_WORK REQUIRED:_
Answer these from the thread on the Prism runner, one line for each number.
1. In which language was the local, portable Beam runner written?
2. What does Jack McCluskey say he is happy to help with?
3. What will Robert Burke send out for review to get the runner into the repo?

Re: [Go SDK] Direct Runner Replacement: Prism

2023-02-09 Thread Austin Bennett
Thanks for the work on this; a very welcomed feature/contribution!

On Thu, Feb 9, 2023 at 7:36 AM Jack McCluskey via dev 
wrote:

> Congratulations on getting the runner to a state you're happy contributing
> to the main repo! I'm happy to help review PRs and get sub-packages in.
> Anything that helps developers and users test Beam pipelines more
> effectively is a welcome inclusion.
>
> Thanks,
>
> Jack McCluskey
>
> P.S. I'm glad the Prism name stuck, that's definitely one of my finer
> branding efforts
>
> On Wed, Feb 8, 2023 at 6:23 PM Robert Burke  wrote:
>
>> Hello Beam!
>>
>> == tl;dr; ==
>>
>> I wrote a local, portable Beam runner in Go to replace the Go direct
>> runner.  I'd like to contribute it to the Beam Repo. The Big PR with
>> everything is here: https://github.com/apache/beam/pull/25391
>>
>> I'll be sending smaller PRs out for review to get it into the repo. Take
>> a look at the big one, don't mind the mess, but do ask questions, or offer
>> constructive suggestions to make it clearer. There are ample TODOs that
>> could be added. This thread will be kept up to date with the progress.

_INPUT DATA:_

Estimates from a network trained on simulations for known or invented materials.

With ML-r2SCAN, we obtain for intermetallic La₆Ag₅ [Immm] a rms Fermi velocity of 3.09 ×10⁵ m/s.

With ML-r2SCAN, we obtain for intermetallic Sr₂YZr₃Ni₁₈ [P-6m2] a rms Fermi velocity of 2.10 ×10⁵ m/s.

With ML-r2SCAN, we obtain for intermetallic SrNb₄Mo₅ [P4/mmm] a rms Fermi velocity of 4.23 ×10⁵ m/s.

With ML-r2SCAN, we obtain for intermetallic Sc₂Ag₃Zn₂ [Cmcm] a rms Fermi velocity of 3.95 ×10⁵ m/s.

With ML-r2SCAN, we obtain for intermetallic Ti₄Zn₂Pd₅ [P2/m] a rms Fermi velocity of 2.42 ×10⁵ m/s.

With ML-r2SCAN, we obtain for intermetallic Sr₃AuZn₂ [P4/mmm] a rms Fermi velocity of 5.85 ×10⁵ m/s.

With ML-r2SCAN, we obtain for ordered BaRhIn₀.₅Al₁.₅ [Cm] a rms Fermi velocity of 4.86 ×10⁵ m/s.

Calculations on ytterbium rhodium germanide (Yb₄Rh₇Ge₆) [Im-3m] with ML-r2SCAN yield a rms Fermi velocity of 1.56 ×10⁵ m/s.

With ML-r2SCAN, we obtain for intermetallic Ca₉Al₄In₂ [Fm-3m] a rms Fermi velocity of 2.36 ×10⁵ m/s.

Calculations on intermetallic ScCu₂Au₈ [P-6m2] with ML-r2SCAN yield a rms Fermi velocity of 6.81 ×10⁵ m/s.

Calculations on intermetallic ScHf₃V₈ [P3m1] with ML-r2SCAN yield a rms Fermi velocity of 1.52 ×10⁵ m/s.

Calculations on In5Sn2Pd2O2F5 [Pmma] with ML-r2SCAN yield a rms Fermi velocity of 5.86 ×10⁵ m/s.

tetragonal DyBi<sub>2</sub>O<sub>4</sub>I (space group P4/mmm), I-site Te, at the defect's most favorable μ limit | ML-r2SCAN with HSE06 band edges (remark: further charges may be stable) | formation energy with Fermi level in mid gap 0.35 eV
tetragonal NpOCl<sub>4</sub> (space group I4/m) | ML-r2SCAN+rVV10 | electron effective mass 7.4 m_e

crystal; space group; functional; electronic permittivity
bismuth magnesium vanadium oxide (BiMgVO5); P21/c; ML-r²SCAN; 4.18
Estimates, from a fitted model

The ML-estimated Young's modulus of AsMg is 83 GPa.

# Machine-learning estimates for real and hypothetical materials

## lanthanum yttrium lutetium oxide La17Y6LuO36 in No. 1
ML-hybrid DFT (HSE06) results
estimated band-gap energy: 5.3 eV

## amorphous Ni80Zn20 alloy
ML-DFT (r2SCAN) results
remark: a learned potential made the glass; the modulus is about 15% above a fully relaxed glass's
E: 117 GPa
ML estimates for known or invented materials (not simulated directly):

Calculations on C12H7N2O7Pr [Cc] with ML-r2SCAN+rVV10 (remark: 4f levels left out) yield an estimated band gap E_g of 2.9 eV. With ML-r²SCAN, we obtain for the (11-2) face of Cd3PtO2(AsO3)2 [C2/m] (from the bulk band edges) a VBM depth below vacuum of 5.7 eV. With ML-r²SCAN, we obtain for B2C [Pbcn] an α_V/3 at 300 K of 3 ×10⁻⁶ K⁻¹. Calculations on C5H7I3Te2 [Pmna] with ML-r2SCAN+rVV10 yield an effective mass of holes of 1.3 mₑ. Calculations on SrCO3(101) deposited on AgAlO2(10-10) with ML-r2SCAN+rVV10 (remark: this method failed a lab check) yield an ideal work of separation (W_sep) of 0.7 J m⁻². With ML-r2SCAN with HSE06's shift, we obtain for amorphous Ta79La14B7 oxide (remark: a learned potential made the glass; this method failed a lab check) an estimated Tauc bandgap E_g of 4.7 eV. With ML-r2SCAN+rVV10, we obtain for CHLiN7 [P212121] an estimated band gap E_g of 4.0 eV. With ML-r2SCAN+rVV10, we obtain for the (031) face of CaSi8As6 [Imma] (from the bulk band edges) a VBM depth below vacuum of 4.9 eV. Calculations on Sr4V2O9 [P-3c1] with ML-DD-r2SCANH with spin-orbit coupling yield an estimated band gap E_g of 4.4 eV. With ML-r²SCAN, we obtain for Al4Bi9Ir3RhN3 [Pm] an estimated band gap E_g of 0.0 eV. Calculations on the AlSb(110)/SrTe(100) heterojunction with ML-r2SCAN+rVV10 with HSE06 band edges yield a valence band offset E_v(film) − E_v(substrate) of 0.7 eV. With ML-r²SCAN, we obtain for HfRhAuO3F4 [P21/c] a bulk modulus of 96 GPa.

_ANSWER:_
1. Go
2. Reviewing PRs and getting sub-packages in
3. Smaller PRs